Reuters July 07, 2021
Canada's Prime Minister Justin Trudeau visits the Cowessess First Nation, where a search had found 751 unmarked graves from the former Marieval Indian Residential School near Grayson, Saskatchewan, Canada July 6, 2021. REUTERS/Shannon VanRaes

The Canadian indigenous group that announced last month the discovery of an estimated 751 unmarked graves near a former residential school said on Tuesday it would take charge of its own child welfare services under an agreement with the federal government.

The accord, unveiled at an event in the western Canadian province of Saskatchewan attended by Cowessess Chief Cadmus Delorme, Canadian Prime Minister Justin Trudeau and Saskatchewan Premier Scott Moe, marks the first time in 70 years the community will have control over child and family services among its members.

It is the first such agreement under a 2019 law meant to give indigenous groups more control over child welfare in their communities and reduce the overrepresentation of indigenous children in foster care. Cowessess First Nation passed an act intended to do that in March 2020.

"Our goal is one day there will be no children in care," Delorme told the event, adding: "We have a lot of work to do."

Trudeau said his government is in talks with other First Nations on similar agreements. Government spokespeople did not confirm whether Ottawa would continue to fund the First Nation's child and family services costs going forward.

Canada has for decades disproportionately separated indigenous children from their families to place them in foster care - sometimes because services they needed were underfunded on reserves.

In Saskatchewan, 80% of children in foster care are Indigenous, according to a 2018 report.

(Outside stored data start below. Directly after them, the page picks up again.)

Relaxed structures: VCoSi

In VCoSi, every V atom was replaced by Nb, Hf or Ta. Each began in the structure of VCoSi, and the atoms and the lattice relaxed within its symmetry.

VCoSi (R-3m), relaxed in PBEsol (our DFT code):
{"group": "R-3m", "cell": {"a": 3.732, "c": 19.649}, "sites": [["Co", "3a", 0, 0, 0], ["Co", "3b", 0, 0, 0.5], ["Si", "6c", 0, 0, 0.376], ["V", "6c", 0, 0, 0.1201]]}

VCoSi (R-3m), relaxed in r2SCAN-L (VASP):
{"group": "R-3m", "cell": {"a": 3.753, "c": 19.821}, "sites": [["Co", "3a", 0, 0, 0], ["Co", "3b", 0, 0, 0.5], ["Si", "6c", 0, 0, 0.3764], ["V", "6c", 0, 0, 0.1198]]}

VCoSi (R-3m), relaxed in HSE06 (our DFT code):
{"group": "R-3m", "cell": {"a": 3.73, "c": 19.536}, "sites": [["Co", "3a", 0, 0, 0], ["Co", "3b", 0, 0, 0.5], ["Si", "6c", 0, 0, 0.3762], ["V", "6c", 0, 0, 0.1197]]}

VCoSi (R-3m), relaxed in HISS+SOC (our DFT code):
{"group": "R-3m", "cell": {"a": 3.724, "c": 19.311}, "sites": [["Co", "3a", 0, 0, 0], ["Co", "3b", 0, 0, 0.5], ["Si", "6c", 0, 0, 0.376], ["V", "6c", 0, 0, 0.1194]]}

VCoSi (R-3m), relaxed in LDA (SIESTA):
{"group": "R-3m", "cell": {"a": 3.709, "c": 19.491}, "sites": [["Co", "3a", 0, 0, 0], ["Co", "3b", 0, 0, 0.5], ["Si", "6c", 0, 0, 0.3758], ["V", "6c", 0, 0, 0.1202]]}

NbCoSi (R-3m), relaxed in PBEsol (our DFT code):
{"group": "R-3m", "cell": {"a": 3.817, "c": 21.263}, "sites": [["Co", "3a", 0, 0, 0], ["Co", "3b", 0, 0, 0.5], ["Nb", "6c", 0, 0, 0.1174], ["Si", "6c", 0, 0, 0.3708]]}

NbCoSi (R-3m), relaxed in HSE06 (our DFT code):
{"group": "R-3m", "cell": {"a": 3.82, "c": 21.207}, "sites": [["Co", "3a", 0, 0, 0], ["Co", "3b", 0, 0, 0.5], ["Nb", "6c", 0, 0, 0.1177], ["Si", "6c", 0, 0, 0.3711]]}

HfCoSi (R-3m), unstable to distortion according to a learned potential, relaxed in r2SCAN (our DFT code):
{"group": "R-3m", "cell": {"a": 3.845, "c": 22.541}, "sites": [["Co", "3a", 0, 0, 0], ["Co", "3b", 0, 0, 0.5], ["Hf", "6c", 0, 0, 0.114], ["Si", "6c", 0, 0, 0.3663]]}

HfCoSi (R-3m), unstable to distortion according to a learned potential, relaxed in PBEsol (our DFT code):
{"group": "R-3m", "cell": {"a": 3.841, "c": 22.312}, "sites": [["Co", "3a", 0, 0, 0], ["Co", "3b", 0, 0, 0.5], ["Hf", "6c", 0, 0, 0.1142], ["Si", "6c", 0, 0, 0.3671]]}

HfCoSi (R-3m), unstable to distortion according to a learned potential, relaxed in HSE06 (our DFT code):
{"group": "R-3m", "cell": {"a": 3.837, "c": 22.553}, "sites": [["Co", "3a", 0, 0, 0], ["Co", "3b", 0, 0, 0.5], ["Hf", "6c", 0, 0, 0.1136], ["Si", "6c", 0, 0, 0.367]]}

TaCoSi (R-3m), relaxed in PBEsol (our DFT code):
{"group": "R-3m", "cell": {"a": 3.839, "c": 21.044}, "sites": [["Co", "3a", 0, 0, 0], ["Co", "3b", 0, 0, 0.5], ["Si", "6c", 0, 0, 0.3713], ["Ta", "6c", 0, 0, 0.1183]]}

TaCoSi (R-3m), relaxed in r2SCAN-L (VASP):
{"group": "R-3m", "cell": {"a": 3.864, "c": 21.19}, "sites": [["Co", "3a", 0, 0, 0], ["Co", "3b", 0, 0, 0.5], ["Si", "6c", 0, 0, 0.372], ["Ta", "6c", 0, 0, 0.1184]]}

TaCoSi (R-3m), relaxed in HSE06 (our DFT code):
{"group": "R-3m", "cell": {"a": 3.843, "c": 21.047}, "sites": [["Co", "3a", 0, 0, 0], ["Co", "3b", 0, 0, 0.5], ["Si", "6c", 0, 0, 0.3719], ["Ta", "6c", 0, 0, 0.1184]]}

TaCoSi (R-3m), relaxed in HISS+SOC (our DFT code):
{"group": "R-3m", "cell": {"a": 3.83, "c": 20.923}, "sites": [["Co", "3a", 0, 0, 0], ["Co", "3b", 0, 0, 0.5], ["Si", "6c", 0, 0, 0.3722], ["Ta", "6c", 0, 0, 0.1184]]}

TaCoSi (R-3m), relaxed in LDA (SIESTA):
{"group": "R-3m", "cell": {"a": 3.812, "c": 20.867}, "sites": [["Co", "3a", 0, 0, 0], ["Co", "3b", 0, 0, 0.5], ["Si", "6c", 0, 0, 0.3714], ["Ta", "6c", 0, 0, 0.1184]]}

HfCoSi (R-3m), held on the lattice of VCoSi, relaxed in r2SCAN (our DFT code):
{"group": "R-3m", "cell": {"a": 3.747, "c": 19.69}, "sites": [["Co", "3a", 0, 0, 0], ["Co", "3b", 0, 0, 0.5], ["Hf", "6c", 0, 0, 0.116], ["Si", "6c", 0, 0, 0.3677]]}

HfCoSi (R-3m), held on the lattice of VCoSi, relaxed in PBEsol (our DFT code):
{"group": "R-3m", "cell": {"a": 3.732, "c": 19.647}, "sites": [["Co", "3a", 0, 0, 0], ["Co", "3b", 0, 0, 0.5], ["Hf", "6c", 0, 0, 0.1161], ["Si", "6c", 0, 0, 0.3683]]}

HfCoSi (R-3m), held on the lattice of VCoSi, relaxed in HSE06 (our DFT code):
{"group": "R-3m", "cell": {"a": 3.73, "c": 19.536}, "sites": [["Co", "3a", 0, 0, 0], ["Co", "3b", 0, 0, 0.5], ["Hf", "6c", 0, 0, 0.1159], ["Si", "6c", 0, 0, 0.368]]}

Canada is reeling from the discoveries of more than 1,000 unmarked graves at the sites of former residential schools, many of them believed to be children. They are a grim reminder of the abuses indigenous communities have suffered for generations and their fight for justice. 

For 165 years and as recently as 1996, Canada's residential school system separated children from their families and sent them to boarding schools where they were malnourished, beaten and sexually abused in what the country's Truth and Reconciliation Commission called "cultural genocide" in 2015.

The federal government was in court last month fighting a Human Rights Tribunal ruling that would have made Ottawa individually compensate children and families harmed by what the government admits is a discriminatory child and family services system. A federal court ruling is pending.

Tuesday's announcement may not improve things for Cowessess children if the circumstance of their families' lives do not change as well, said Cindy Blackstock, a member of Gitxsan First Nation and executive director of the First Nations Child and Family Caring Society, which is taking the government to court over the system.

That would require better funding for services such as housing, she said.

"We know from the research that the closer (to the First Nation) the control is for children's services, the better the outcomes ultimately are for children. So that's positive," she said.